Dear Browsers and Browserettes,
today, as can be seen from the graphic illustration above, things have gone steadily from bad to worse in the House of electrofried. If only I'd listened to teenygoth ...
"Loud, Proud and Home-Baked"
Regular visitors with a day-pass to the House will be aware of mrs electrofried's long-standing dj slot at the Little Wittering branch of the Women's Institute. "Loud, Proud and Home-Baked", or "LP+h", as it is now known amongst the cognoscenti, has become a veritable legend in the world of institutionary.
LP+h's loyal following extends well beyond the boundaries of the village. Revellers have, in the past, joined us from such far-flung exotic locations as Greater Wittering.
A jam to remember
On one memorable occasion, the hall even played host to a touring charabanc-party from the birthplace of the British WI movement - LLanfair PG, or, to give it its full name:
"Llanfairpwllgwyngyllgogerychwyrndrobwllllantysiliogogogoch".
Regrettably, by the time the charabanc operator had announced, over the feedback-infested tannoy system, the full name of the touring party, mrs electrofried's slot was all but over.
Had it not been for the timely arrival of the clotted cream teas, a small-scale disturbance seemed the inevitable conclusion to proceedings. Fortunately, all thoughts of riotous tumult were put to one side in the rush to score copious quantities of scone.
Even more fortuitously, this historic session was captured for posterity on the infamous limited-edition bootleg album, "Mrs electrofried meets the forces of Madge Watts in the House of Dub". The occasional copy can be found on E-Bay, and it commands a premium that frankly beggars belief.
Bangers and Mash
By custom and practice, LP+h usually takes centre stage at the Friday meeting of the Institute. Accordingly, mrs electrofried has been engaged most of the day in putting together her set-list for tomorrow.
Her favourite style of the moment is the "mash-up". Having discovered, from a stuffer in "Quilting Monthly and i-tunes", the black art of illegally combining otherwise unconnected songs in a rich melange of sound, mrs electrofried is regularly to be found hunched over the Remington Noiseless downloading MP3's from a variety of dubious wonderweb sites.
... and it was here it all started to go wrong.
Heed the warnings
Conscious that Friday was fast approaching and further melodies were still required for the set-list, I set off in search of teenygoth's MP3 player, certain in the knowledge it would be full to the gills with suitable material. As always, it was to be discovered beneath a mountainous heap of discarded garmentry and mould-encrusted table-ware.
"Leave it, Dad ... " protested the ever somnabulant teenygoth, "... you know you'll end up breaking it."

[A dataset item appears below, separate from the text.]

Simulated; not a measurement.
{"material": "amorphous As₂₆Se₇₄", "family": "infrared chalcogenide glasses", "design": {"base": "Se", "second": "As", "second_percent": 26, "third": null, "third_percent": 0, "fourth": null, "fourth_percent": 0}, "nominal_atomic_percent": {"As": 26.0, "Se": 74.0}, "method": "One cell of this glass, which learned potentials quenched from the melt and DFT then relaxed. One cell's values scatter about the glass's. The melts were cooled under a load, which was chosen to bring six trial glasses near their measured densities. So fast a quench leaves more disorder than a real glass has, and the composition may really crystallise or unmix. VASP then calculated the cells in r²SCAN+rVV10 at one k-point, without spin. A cell counts as relaxed if no force is over 0.15 eV/Å. A learned potential proposes how the ions follow a strain or a field, and directions in which it slides are pinned. That can leave one cell's modulus a fifth too high. The moduli are Voigt's averages, an upper bound. Neighbours are counted within 0.4 Å of the sum of their covalent radii but not across four-membered rings, and their means are over the atoms. The mean bond length averages each kind of bond's median. The formation energy is from the elements' crystals and molecules, whose runs had their own cutoff and k-meshes, with no correction. The electrons' responses are plain r²SCAN's. The spectrum is of independent electrons on a finer mesh, with the empty bands raised by HSE06's shift. Tauc's line is fitted where α is 100,000 to 400,000 per cm. The index is at 1550 nm, from that spectrum alone. The index leaves out the defects' absorption, below the Tauc gap or under 0.25 eV in r²SCAN. A nearly gapless cell's index can be a fifth from the others'.", "check_against_measurements": {"summary": "Against measurements on chalcogenide films and glasses, this method's mean error, and its root-mean-square error in a change, were: density 3% low and 4% (32 cases, and 1 with no value); Young's modulus 14% low and 20% (32 cases); index 7% high and 11% (18 cases); dielectric constant κ 4% high and 24% (8 cases, and 2 with no value); Tauc gap 22% low and 29% (27 cases). Over amorphous materials of all sorts, they were 1% high and 2% for 50 bond lengths, and 1% high and 13% for 53 coordination numbers. Between like materials the Tauc gap did no better than predicting no change. There were too few cases to judge dielectric constant κ. No formation energy or thermal conductivity was compared.", "properties": {"density": {"bar": "met", "least_change_taken_as_resolved": "10%"}, "Young's modulus": {"bar": "missed, with an error in a change of 20%, against a bar of 13% and 44% for predicting no change", "least_change_taken_as_resolved": "22%"}, "refractive index": {"bar": "missed, with an error in a change of 11%, against a bar of 3.5% and 22% for predicting no change", "least_change_taken_as_resolved": "13%"}, "mean bond length": {"bar": "missed, with an error in a change of 2.7% among films, against a bar of 2% and 22% for predicting no change", "least_change_taken_as_resolved": "4%"}, "mean coordination number": {"bar": "missed, with an error in a change of 13% (15% among films), against a bar of 10% and 69% for predicting no change", "least_change_taken_as_resolved": "17%"}}, "failed": {"Tauc gap, between like materials": "an error in a change of 29%, against a bar of 9% and 24% for predicting no change"}}, "atoms_in_the_cell": {"As": 26, "Se": 74}, "density_g_per_cm3": 4.386, "youngs_modulus_gpa": 14.701, "mean_coordination": 2.26, "mean_bond_length_angstrom": 2.406, "formation_energy_ev_per_atom": 0.013, "static_dielectric_constant": 9.634, "refractive_index": 2.794, "tauc_gap_ev": 1.518, "bulk_modulus_gpa": 13.087, "shear_modulus_gpa": 5.599, "electronic_dielectric_constant": 7.609, "hse06_gap_between_levels_at_gamma_ev": 1.443, "failures": [], "structure_from_the_learned_potential": {"cubic_cell_side_angstrom": 14.297, "positions_angstrom": {"As": [[3.486, 4.058, 6.294], [7.722, 9.985, 10.635], [12.848, 4.644, 11.304], [9.11, 10.01, 7.452], [12.674, 2.982, 7.109], [11.588, 7.79, 4.629], [5.624, 3.721, 11.005], [14.086, 5.323, 3.712], [8.108, 0.601, 7.808], [11.869, 13.884, 2.942], [10.251, 13.586, 7.81], [9.032, 5.747, 10.004], [1.517, 10.053, 12.611], [12.307, 9.279, 1.296], [8.804, 8.085, 2.051], [9.599, 11.92, 1.121], [3.113, 3.565, 13.169], [10.116, 11.76, 12.288], [3.413, 6.67, 3.874], [5.127, 0.089, 12.622], [2.282, 6.839, 8.319], [3.666, 11.504, 6.314], [13.32, 11.075, 6.257], [4.614, 0.523, 5.827], [6.127, 6.865, 10.784], [1.358, 13.239, 11.036]], "Se": [[4.939, 2.415, 7.313], [6.789, 0.665, 14.273], [0.611, 10.565, 4.479], [0.034, 11.931, 1.223], [0.267, 3.886, 8.361], [10.884, 10.701, 2.733], [2.521, 8.459, 6.567], [9.342, 4.521, 2.137], [3.292, 5.969, 1.508], [7.98, 0.547, 5.378], [2.398, 8.255, 11.249], [1.041, 12.578, 3.307], [12.032, 5.484, 5.066], [8.127, 6.49, 12.103], [3.556, 8.043, 0.534], [14.012, 1.508, 10.288], [3.424, 12.035, 10.756], [3.08, 1.137, 13.34], [3.527, 11.357, 13.011], [9.541, 13.993, 2.29], [7.176, 11.01, 8.512], [10.729, 7.468, 0.763], [13.373, 2.598, 1.372], [12.447, 8.859, 6.685], [11.157, 2.725, 9.027], [8.163, 9.089, 5.449], [0.561, 5.848, 6.98], [11.19, 13.779, 11.462], [12.548, 10.348, 13.509], [4.368, 10.094, 3.12], [6.079, 1.344, 10.822], [7.505, 9.3, 0.39], [0.101, 7.876, 10.923], [3.243, 3.962, 10.798], [7.366, 11.244, 1.694], [5.472, 4.125, 13.358], [1.829, 0.775, 9.569], [2.275, 1.576, 2.156], [0.136, 7.579, 3.446], [5.379, 8.051, 3.734], [7.675, 12.043, 11.859], [4.347, 5.595, 7.916], [4.443, 9.555, 7.512], [5.567, 9.126, 11.338], [1.347, 8.94, 0.433], [13.78, 6.396, 12.683], [5.363, 11.647, 4.596], [10.98, 4.541, 12.875], [4.63, 13.252, 7.682], [2.185, 0.355, 5.78], [14.266, 2.855, 12.226], [4.785, 4.732, 4.338], [7.896, 2.793, 2.61], [11.058, 7.026, 9.598], [9.353, 7.079, 5.477], [8.982, 2.833, 8.146], [9.642, 11.958, 6.142], [11.947, 2.027, 3.198], [9.542, 2.777, 12.255], [13.123, 4.904, 1.503], [11.316, 8.585, 11.368], [7.333, 2.797, 4.902], [11.257, 0.519, 5.999], [4.592, 1.852, 2.587], [13.968, 11.96, 9.857], [7.618, 6.066, 1.531], [1.58, 2.108, 4.351], [12.915, 13.767, 0.764], [10.837, 10.65, 10.248], [10.437, 0.849, 13.242], [7.438, 7.047, 8.746], [0.705, 10.845, 8.049], [5.634, 14.167, 1.844], [13.418, 0.7, 6.937]]}}, "structure_relaxed_by_dft": {"cubic_cell_side_angstrom": 14.342, "positions_angstrom": {"As": [[3.419, 3.844, 6.412], [7.964, 10.082, 10.794], [12.94, 4.622, 11.426], [8.74, 10.196, 7.533], [12.817, 3.042, 6.92], [11.084, 8.01, 5.052], [5.606, 3.946, 11.122], [13.579, 5.797, 3.511], [8.242, 0.796, 7.609], [12.15, 14.015, 2.704], [10.277, 13.605, 7.7], [8.783, 5.736, 10.031], [1.482, 10.095, 12.72], [12.415, 9.176, 1.406], [8.926, 7.984, 2.367], [9.78, 11.777, 1.109], [3.151, 3.48, 13.321], [10.81, 11.746, 11.812], [3.235, 6.585, 3.915], [5.328, 0.128, 12.461], [2.301, 6.714, 8.305], [3.654, 11.456, 6.526], [13.348, 11.167, 6.472], [4.632, 0.39, 5.751], [6.117, 7.159, 11.261], [1.446, 13.425, 10.998]], "Se": [[5.109, 2.306, 7.214], [6.914, 0.649, 14.224], [0.635, 10.733, 4.667], [0.257, 12.076, 1.229], [0.274, 3.955, 8.256], [11.126, 10.655, 2.817], [2.707, 8.427, 6.695], [9.38, 4.394, 2.033], [3.061, 5.924, 1.517], [7.887, 0.435, 5.234], [2.371, 8.3, 11.365], [1.2, 12.611, 3.363], [11.695, 5.702, 5.101], [8.239, 6.469, 12.253], [3.598, 7.948, 0.561], [14.076, 1.663, 10.159], [3.414, 12.085, 10.729], [3.24, 1.034, 13.256], [3.392, 11.557, 13.036], [9.808, 13.99, 2.076], [7.08, 11.335, 8.91], [10.804, 7.495, 0.868], [13.69, 2.948, 1.686], [12.484, 8.916, 6.919], [11.143, 3.012, 8.702], [7.64, 9.091, 5.707], [0.839, 5.742, 6.684], [11.77, 13.933, 11.365], [12.137, 10.656, 13.338], [4.363, 10.03, 3.22], [6.194, 1.595, 10.777], [7.558, 9.208, 0.809], [0.095, 7.881, 10.967], [3.202, 4.074, 10.974], [7.568, 11.257, 1.947], [5.468, 4.144, 13.509], [1.809, 0.866, 9.411], [2.275, 1.082, 2.036], [13.712, 8.15, 3.36], [5.235, 7.889, 3.735], [8.451, 11.978, 12.282], [4.346, 5.362, 8.007], [4.462, 9.597, 7.853], [5.89, 9.492, 11.864], [1.506, 9.078, 0.57], [13.757, 6.467, 12.774], [5.347, 11.527, 4.764], [11.013, 4.378, 12.91], [4.537, 13.337, 7.754], [2.198, 0.337, 5.736], [14.298, 2.771, 12.271], [4.524, 4.621, 4.356], [7.875, 2.672, 2.361], [10.988, 6.723, 9.537], [8.993, 7.196, 6.083], [9.171, 3.034, 7.435], [9.373, 12.029, 6.101], [12.014, 2.072, 3.138], [9.692, 2.596, 12.109], [12.654, 5.038, 1.397], [11.336, 8.446, 11.039], [7.149, 2.628, 4.622], [11.484, 0.265, 5.897], [4.573, 1.534, 2.593], [14.05, 12.058, 10.0], [7.687, 6.058, 1.666], [1.503, 1.892, 4.102], [13.44, 14.07, 0.664], [11.06, 10.515, 9.758], [10.672, 0.72, 13.138], [7.211, 7.326, 9.084], [0.631, 10.753, 8.256], [5.774, 14.058, 1.713], [13.491, 0.719, 7.004]]}}, "run_times": ["melt and quench on a learned NEP in LAMMPS, and an anneal on PET-MAD-S 1.6, 6 runs (100 atoms): 706 to 1,619 s each on 4 vCPUs (AMD EPYC, Intel Xeon).", "r²SCAN+rVV10 relaxation in VASP, 6 runs (100 atoms): 353 to 1,552 s each on 16 vCPUs (AMD EPYC, Intel Xeon).", "r²SCAN response to a field in VASP, with no result: 131 s on 16 vCPUs (AMD EPYC).", "r²SCAN+rVV10 elastic constants in VASP, 6 runs (100 atoms): 645 to 2,180 s each on 16 vCPUs (AMD EPYC, Intel Xeon).", "HSE06 levels in VASP, 4 runs (100 atoms): 149 to 253 s each on 16 vCPUs (AMD EPYC).", "r²SCAN optical spectrum in VASP, 4 runs (100 atoms): 424 to 625 s each on 16 vCPUs (AMD EPYC, Intel Xeon).", "r²SCAN response to a field in VASP, 3 runs (100 atoms): 1,269 to 2,704 s each on 16 vCPUs (AMD EPYC, Intel Xeon).", "r²SCAN+rVV10 force constants in VASP, 3 runs (100 atoms): 632 to 756 s each on 16 vCPUs (AMD EPYC)."]}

Undeterred, I seized the player and made off in the direction of the music room, screwdriver in hand.
The Overload
In just a few moments the front to the Victrola was off and I had it fire-wired to teenygoth's MP3 player with a length of flex purloined from the angle-poise in my study.

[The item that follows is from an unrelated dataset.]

from that functional's own valence-band top with no correction for the cell's charge, so they aren't transition levels. The nearest atoms needn't all be bonded.", "host_band_edges_on_r²SCAN's_structure_with_the_mean_potentials_aligned": {"r²SCAN": {"valence_band_top_eV": 0.0, "conduction_band_bottom_eV": 0.57}, "HSE06": {"valence_band_top_eV": -0.23, "conduction_band_bottom_eV": 0.69}}, "host_static_permittivity_in_r²SCAN_principal_values": [12.4, 12.4, 12.4], "r²SCAN": {"moments_and_shares": "within VASP's atomic spheres", "nearest_atoms_of_the_replaced_atom_Å": {"Si": [2.36, 2.36], "Ge": [2.39, 2.39]}, "by_charge": {"+1": {"nearest_atoms_Å": {"Si": [2.42, 2.42], "Ge": [2.44, 2.44]}, "guest_off_its_site_Å": 0.03, "largest_move_of_a_host_atom_Å": 0.06, "the_cell's_moment_μB": 2, "moment_on_the_guest_μB": 3.34, "highest_filled_orbital": {"eV": -0.32, "percent_on_the_guest": 15}, "lowest_empty_orbital": {"eV": 0.16, "percent_on_the_guest": 31}}, "0": {"nearest_atoms_Å": {"Si": [2.39, 2.39], "Ge": [2.45, 2.45]}, "guest_off_its_site_Å": 0.1, "largest_move_of_a_host_atom_Å": 0.13, "the_cell's_moment_μB": 3, "moment_on_the_guest_μB": 3.53, "highest_filled_orbital": {"eV": -0.06, "percent_on_the_guest": 28}, "lowest_empty_orbital": {"eV": 0.36, "percent_on_the_guest": 29}}, "-1": {"nearest_atoms_Å": {"Si": [2.4, 2.4], "Ge": [2.44, 2.44]}, "guest_off_its_site_Å": 0.06, "largest_move_of_a_host_atom_Å": 0.1, "the_cell's_moment_μB": 4, "moment_on_the_guest_μB": 3.75, "highest_filled_orbital": {"eV": 0.17, "percent_on_the_guest": 28}, "lowest_empty_orbital": {"eV": 0.75, "percent_on_the_guest": 24}}}}, "HSE06": {"moments_and_shares": "Hirshfeld's and Voronoi's, in our DFT code", "nearest_atoms_of_the_replaced_atom_Å": {"Si": [2.36, 2.36], "Ge": [2.39, 2.39]}, "by_charge": {"+1": {"nearest_atoms_Å": {"Si": [2.5, 2.51], "Ge": [2.51, 2.52]}, "guest_off_its_site_Å": 0.01, "largest_move_of_a_host_atom_Å": 0.14, "the_cell's_moment_μB": 2, "moment_on_the_guest_μB": 3.85, "highest_filled_orbital": {"eV": -0.29, "percent_on_the_guest": 8}, "lowest_empty_orbital": {"eV": 0.42, "percent_on_the_guest": 17}}, "0": {"nearest_atoms_Å": {"Si": [2.43, 2.43], "Ge": [2.5, 2.51]}, "guest_off_its_site_Å": 0.1, "largest_move_of_a_host_atom_Å": 0.16, "the_cell's_moment_μB": 3, "moment_on_the_guest_μB": 3.98, "highest_filled_orbital": {"eV": -0.13, "percent_on_the_guest": 16}, "lowest_empty_orbital": {"eV": 0.59, "percent_on_the_guest": 17}}, "-1": {"nearest_atoms_Å": {"Si": [2.43, 2.43], "Ge": [2.49, 2.48]}, "guest_off_its_site_Å": 0.07, "largest_move_of_a_host_atom_Å": 0.13, "the_cell's_moment_μB": 4, "moment_on_the_guest_μB": 4.19, "highest_filled_orbital": {"eV": 0.08, "percent_on_the_guest": 15}, "lowest_empty_orbital": {"eV": 1.0, "percent_on_the_guest": 15}}}}, "DD-RSH-CAM": {"moments_and_shares": "Hirshfeld's and Voronoi's, in our DFT code", "nearest_atoms_of_the_replaced_atom_Å": {"Si": [2.36, 2.36], "Ge": [2.39, 2.39]}, "by_charge": {"+1": {"nearest_atoms_Å": {"Si": [2.55, 2.56], "Ge": [2.57, 2.57]}, "guest_off_its_site_Å": 0.02, "largest_move_of_a_host_atom_Å": 0.21, "the_cell's_moment_μB": 2, "moment_on_the_guest_μB": 4.23, "highest_filled_orbital": {"eV": -0.18, "percent_on_the_guest": 7}, "lowest_empty_orbital": {"eV": 0.37, "percent_on_the_guest": 14}}, "0": {"nearest_atoms_Å": {"Si": [2.48, 2.49], "Ge": [2.57, 2.58]}, "guest_off_its_site_Å": 0.1, "largest_move_of_a_host_atom_Å": 0.2, "the_cell's_moment_μB": 3, "moment_on_the_guest_μB": 4.37, "highest_filled_orbital": {"eV": -0.12, "percent_on_the_guest": 14}, "lowest_empty_orbital": {"eV": 0.51, "percent_on_the_guest": 13}}, "-1": {"nearest_atoms_Å": {"Si": [2.48, 2.48], "Ge": [2.54, 2.54]}, "guest_off_its_site_Å": 0.07, "largest_move_of_a_host_atom_Å": 0.16, "the_cell's_moment_μB": 4, "moment_on_the_guest_μB": 4.5, "highest_filled_orbital": {"eV": 0.05, "percent_on_the_guest": 13}, "lowest_empty_orbital": {"eV": 0.96, "percent_on_the_guest": 12}}}}}, "structure": {"host": {"relaxed_in": "r²SCAN", "relaxed_by": "our DFT code", "cell": {"a": 3.886, "c": 5.493}, "sites": [["Ge", "1a", 0, 0, 0], ["Si", "1c", 0.5, 0.5, 0.5], ["Si", "2g", 0, 0.5, 0.2549]], "starting_structure": "an ordered model of a disordered alloy, made by putting other elements into a structure from the Materials Project or the Crystallography Open Database and relaxing it with the learned potential PET-OMat"}, "defect_in_r²SCAN": {"supercell_vectors_Å": [[-3.886, -7.771, -5.493], [3.886, -7.771, 5.493], [-7.771, 3.886, 5.493]], "the_16_nearest_atoms_from_the_guest_by_charge_Å": {"+1": [["Si", -1.97, 0.0, 1.4], ["Si", 1.98, -0.01, 1.39], ["Ge", 0.02, -1.99, -1.41], ["Ge", 0.02, 1.99, -1.41], ["Si", -1.92, 1.96, 2.72], ["Si", -1.93, -1.96, 2.72], ["Si", 1.94, 1.96, 2.72], ["Si", 1.94, -1.97, 2.72], ["Si", -3.88, 0.0, 0.0], ["Si", 0.0, -3.89, 0.04], ["Si", 0.01, 3.9, 0.05], ["Si", -1.94, -1.94, -2.78], ["Si", 3.91,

Just as I flicked the switch to initiate the download procedure mrs electrofried arrived, an accusative teenygoth in tow.
"Electrofried ... " she cried, "... not my Victrola??!!!"
Rewind, bo selecta
We did manage to put the flames out eventually. However, I fear we are in urgent need of some replacement valves and a new nickel-plated Horn Elbow. So once more, I find myself banished to the Tower as mrs electrofried and teenygoth seek to make good the damage.
Pray spare a thought for me as I ponder on the cruel events of the day. "Bo selecta, rewind", indeed!